First step, look at an example. I'll color things to make it easy to see what I'm doing.
Look at \(a=572\) and \(b=165\). The euclidean algorithm will give us the gcd of these two numbers. Here's how you would find it \[572=\color{red}{165}\cdot3+\color{green}{77}\]\[\color{red}{165}=\color{green}{77}\cdot2+\color{blue}{11}\]\[\color{green}{77}=\color{blue}{11}\cdot7+0\]Now that that last number is 0, look at the remainder above it. In this case, that's 11. Hence, \(\gcd(572,165)=11.\)
The last number in each of those lines is called the "remainder" and the black numbers (3,2,7) are the quotients. In general, given any two numbers \(a,b\), they can be written as \[a=b\cdot q +r\]where q=quotient and r=remainder.
So the point is that we must repeat it again and again till we get the remainder 0? That does make sense.

================

→ **PROBLEM REQUIREMENTS**: List the quotients named in the passage on the Euclidean algorithm for 572 and 165.

→ **DATA PROVIDED**:

================

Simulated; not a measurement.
{"material": "amorphous As₃₇Ge₃₂Te₃₁", "family": "selector and phase-change alloys", "design": {"base": "Ge", "second": "As", "second_percent": 37, "third": "Te", "third_percent": 31, "fourth": null, "fourth_percent": 0}, "nominal_atomic_percent": {"As": 37.0, "Ge": 32.0, "Te": 31.0}, "method": "One cell of this glass, which learned potentials quenched from the melt and DFT then relaxed. One cell's values scatter about the glass's. The melts were cooled under a load, which was chosen to bring six trial glasses near their measured densities. So fast a quench leaves more disorder than a real glass has, and the composition may really crystallise or unmix. VASP then calculated the cells in r²SCAN+rVV10 at one k-point, without spin. A cell counts as relaxed if no force is over 0.15 eV/Å. A learned potential proposes how the ions follow a strain or a field, and directions in which it slides are pinned. That can leave one cell's modulus a fifth too high. The moduli are Voigt's averages, an upper bound. Neighbours are counted within 0.4 Å of the sum of their covalent radii but not across four-membered rings, and their means are over the atoms. The mean bond length averages each kind of bond's median. The formation energy is from the elements' crystals and molecules, whose runs had their own cutoff and k-meshes, with no correction. The electrons' responses are plain r²SCAN's. The spectrum is of independent electrons on a finer mesh, with the empty bands raised by HSE06's shift. Tauc's line is fitted where α is 100,000 to 400,000 per cm. The index is at 1550 nm, from that spectrum alone. The index leaves out the defects' absorption, below the Tauc gap or under 0.25 eV in r²SCAN. A nearly gapless cell's index can be a fifth from the others'.", "check_against_measurements": {"summary": "Against measurements on chalcogenide films and glasses, this method's mean error, and its root-mean-square error in a change, were: density 3% low and 4% (32 cases, and 1 with no value); Young's modulus 14% low and 20% (32 cases); index 7% high and 11% (18 cases); dielectric constant κ 4% high and 24% (8 cases, and 2 with no value); Tauc gap 22% low and 29% (27 cases). Over amorphous materials of all sorts, they were 1% high and 2% for 50 bond lengths, and 1% high and 13% for 53 coordination numbers. Between like materials the Tauc gap did no better than predicting no change. There were too few cases to judge dielectric constant κ. No formation energy or thermal conductivity was compared.", "properties": {"density": {"bar": "met", "least_change_taken_as_resolved": "10%"}, "Young's modulus": {"bar": "missed, with an error in a change of 20%, against a bar of 13% and 44% for predicting no change", "least_change_taken_as_resolved": "22%"}, "refractive index": {"bar": "missed, with an error in a change of 11%, against a bar of 3.5% and 22% for predicting no change", "least_change_taken_as_resolved": "13%"}, "mean bond length": {"bar": "missed, with an error in a change of 2.7% among films, against a bar of 2% and 22% for predicting no change", "least_change_taken_as_resolved": "4%"}, "mean coordination number": {"bar": "missed, with an error in a change of 13% (15% among films), against a bar of 10% and 69% for predicting no change", "least_change_taken_as_resolved": "17%"}}, "failed": {"Tauc gap, between like materials": "an error in a change of 29%, against a bar of 9% and 24% for predicting no change"}}, "atoms_in_the_cell": {"As": 38, "Ge": 33, "Te": 32}, "density_g_per_cm3": 5.027, "youngs_modulus_gpa": 26.624, "mean_coordination": 2.99, "mean_bond_length_angstrom": 2.561, "formation_energy_ev_per_atom": 0.082, "static_dielectric_constant": 21.14, "refractive_index": 4.285, "tauc_gap_ev": 0.589, "bulk_modulus_gpa": 18.341, "shear_modulus_gpa": 10.581, "electronic_dielectric_constant": 14.962, "hse06_gap_between_levels_at_gamma_ev": 0.599, "failures": [], "structure_from_the_learned_potential": {"cubic_cell_side_angstrom": 14.496, "positions_angstrom": {"As": [[8.589, 5.863, 9.647], [10.031, 13.123, 4.454], [12.085, 5.78, 7.403], [12.488, 1.825, 12.081], [2.053, 0.259, 2.362], [1.348, 3.76, 10.997], [8.048, 8.049, 10.659], [3.243, 0.137, 7.281], [4.139, 0.233, 4.959], [8.768, 7.951, 0.139], [3.748, 8.206, 14.296], [13.111, 0.363, 6.374], [5.047, 6.142, 0.265], [11.613, 2.713, 1.294], [13.588, 2.472, 7.614], [7.773, 4.737, 2.67], [13.972, 14.292, 11.815], [8.595, 9.886, 9.04], [5.013, 13.013, 7.919], [13.834, 11.989, 1.525], [11.355, 0.997, 14.085], [9.864, 3.095, 9.688], [12.221, 11.846, 9.162], [10.363, 5.014, 11.202], [10.672, 9.125, 8.022], [2.97, 1.852, 10.743], [6.567, 0.568, 4.943], [13.655, 13.857, 9.398], [13.968, 10.155, 9.686], [4.805, 7.199, 4.471], [1.277, 6.824, 2.363], [1.156, 6.245, 6.354], [14.112, 7.979, 5.595], [11.109, 14.352, 2.678], [10.884, 0.955, 10.378], [6.567, 2.238, 8.677], [12.881, 12.424, 13.015], [13.113, 0.738, 3.82]], "Ge": [[9.932, 6.827, 7.853], [9.092, 1.698, 13.583], [4.458, 9.968, 4.756], [1.903, 7.257, 12.883], [0.217, 13.429, 3.277], [5.624, 7.836, 10.249], [10.585, 0.183, 6.275], [3.625, 12.337, 4.448], [13.175, 10.332, 3.161], [1.527, 10.682, 1.063], [14.378, 4.085, 5.859], [4.142, 2.111, 8.507], [2.649, 5.985, 4.285], [9.096, 5.579, 0.724], [2.912, 5.332, 10.02], [6.802, 0.133, 7.367], [3.621, 3.648, 4.075], [11.369, 3.467, 7.784], [13.988, 2.696, 2.271], [13.548, 6.786, 3.526], [12.052, 8.661, 10.0], [5.754, 5.966, 6.526], [6.463, 3.387, 0.961], [2.278, 13.913, 11.818], [6.14, 6.65, 2.412], [6.47, 0.925, 10.735], [11.174, 11.762, 11.433], [7.242, 9.18, 7.134], [6.899, 7.061, 13.247], [5.162, 8.092, 7.851], [14.283, 10.555, 12.135], [8.758, 0.411, 11.567], [9.652, 1.964, 2.855]], "Te": [[3.993, 2.749, 1.711], [9.069, 13.54, 8.106], [1.182, 9.176, 3.741], [5.271, 5.389, 11.071], [1.142, 12.241, 5.407], [3.205, 9.587, 7.109], [1.547, 2.255, 4.898], [11.92, 11.418, 5.237], [8.213, 4.182, 13.028], [7.699, 0.893, 1.14], [1.533, 12.736, 9.503], [4.935, 2.168, 12.474], [8.353, 7.113, 5.787], [11.823, 8.288, 2.318], [6.874, 10.961, 5.337], [11.657, 5.154, 0.401], [1.585, 4.674, 13.434], [0.522, 0.924, 0.356], [3.446, 12.568, 1.757], [9.757, 2.642, 5.88], [12.791, 6.115, 9.965], [10.88, 9.281, 12.237], [3.155, 4.354, 7.617], [2.017, 7.753, 10.296], [5.407, 9.284, 12.52], [5.939, 3.192, 5.381], [2.163, 11.195, 12.928], [8.776, 12.413, 12.188], [12.32, 4.621, 4.25], [14.085, 8.306, 13.533], [5.123, 13.156, 10.545], [7.568, 8.826, 2.264]]}}, "structure_relaxed_by_dft": {"cubic_cell_side_angstrom": 14.551, "positions_angstrom": {"As": [[8.665, 5.882, 9.654], [9.666, 13.394, 4.44], [12.218, 5.823, 7.464], [12.598, 1.746, 12.211], [2.051, 0.215, 2.353], [1.367, 3.827, 10.965], [8.12, 8.05, 10.68], [3.252, 0.165, 7.238], [4.161, 0.255, 4.913], [8.751, 8.092, 0.231], [3.76, 8.303, 14.356], [12.984, 0.275, 6.337], [5.067, 6.265, 0.287], [11.61, 2.765, 1.287], [13.586, 2.391, 7.571], [7.765, 4.784, 2.647], [14.075, 14.254, 11.964], [8.657, 9.891, 9.071], [5.008, 13.069, 7.794], [13.746, 11.903, 1.676], [11.374, 0.981, 14.178], [9.952, 3.113, 9.791], [12.255, 11.886, 9.251], [10.412, 5.048, 11.293], [10.766, 9.159, 8.101], [2.947, 1.855, 10.742], [6.613, 0.594, 4.938], [13.67, 13.91, 9.495], [14.011, 10.235, 9.747], [4.848, 7.091, 4.637], [1.427, 6.758, 2.392], [1.177, 6.223, 6.342], [14.28, 8.063, 5.554], [10.98, 14.428, 2.687], [10.963, 0.982, 10.479], [6.608, 2.179, 8.741], [12.958, 12.406, 13.162], [13.03, 0.66, 3.835]], "Ge": [[10.044, 6.854, 7.887], [9.128, 1.783, 13.634], [4.503, 9.853, 4.606], [1.969, 7.34, 12.84], [0.168, 13.449, 3.266], [5.662, 7.901, 10.306], [10.455, 0.303, 6.237], [3.657, 12.348, 4.515], [13.141, 10.367, 3.561], [1.361, 10.654, 1.15], [14.394, 4.067, 5.85], [4.182, 2.119, 8.52], [2.701, 5.875, 4.346], [9.095, 5.686, 0.729], [2.97, 5.397, 9.981], [6.86, 0.128, 7.381], [3.639, 3.535, 4.118], [11.424, 3.528, 7.854], [13.993, 2.687, 2.387], [13.68, 6.859, 3.483], [12.138, 8.68, 10.081], [5.939, 5.866, 6.684], [6.442, 3.501, 0.879], [2.468, 13.812, 11.712], [6.105, 6.69, 2.505], [6.505, 0.82, 10.766], [11.226, 11.773, 11.562], [7.323, 9.191, 7.111], [6.918, 7.179, 13.363], [5.258, 8.081, 7.886], [14.389, 10.597, 12.215], [8.812, 0.409, 11.662], [9.653, 2.076, 2.823]], "Te": [[3.947, 2.924, 1.653], [9.145, 13.626, 8.178], [1.394, 9.094, 3.691], [5.281, 5.461, 11.155], [1.124, 12.273, 5.411], [3.292, 9.481, 7.016], [1.416, 2.217, 4.825], [11.378, 11.573, 5.24], [8.212, 4.283, 13.023], [7.698, 0.99, 1.122], [1.509, 12.796, 9.402], [4.923, 2.08, 12.471], [8.532, 7.141, 5.789], [11.946, 8.332, 2.255], [6.902, 10.991, 5.349], [11.657, 5.215, 0.407], [1.662, 4.739, 13.4], [0.578, 1.055, 0.359], [3.364, 12.534, 1.784], [9.742, 2.836, 5.962], [12.963, 6.164, 10.001], [10.956, 9.267, 12.341], [3.33, 4.408, 7.586], [2.088, 7.832, 10.241], [5.443, 9.407, 12.595], [6.097, 3.191, 5.301], [2.198, 11.265, 13.035], [8.838, 12.471, 12.345], [12.4, 4.693, 4.212], [14.161, 8.311, 13.536], [5.183, 13.064, 10.429], [7.565, 8.852, 2.417]]}}, "run_times": ["melt and quench on a learned NEP in LAMMPS, and an anneal on PET-MAD-S 1.6, 6 runs (97 to 103 atoms): 855 to 1,294 s each on 4 vCPUs (AMD EPYC).", "r²SCAN+rVV10 relaxation in VASP, 6 runs (97 to 103 atoms): 460 to 2,502 s each on 16 vCPUs (AMD EPYC, Intel Xeon).", "r²SCAN response to a field in VASP, 4 runs (97 to 103 atoms): 1,458 to 4,630 s each on 16 vCPUs (AMD EPYC, Intel Xeon).", "r²SCAN+rVV10 force constants in VASP, 4 runs (97 to 103 atoms): 413 to 807 s each on 16 vCPUs (AMD EPYC, Intel Xeon).", "r²SCAN+rVV10 elastic constants in VASP, 6 runs (97 to 103 atoms): 541 to 870 s each on 16 vCPUs (AMD EPYC, Intel Xeon).", "HSE06 levels in VASP, 4 runs (97 to 103 atoms): 185 to 278 s each on 16 vCPUs (AMD EPYC).", "r²SCAN optical spectrum in VASP, 4 runs (97 to 103 atoms): 397 to 654 s each on 16 vCPUs (AMD EPYC, Intel Xeon)."]}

================

→ **ANSWER TO THIS EXERCISE**: 3, 2, 7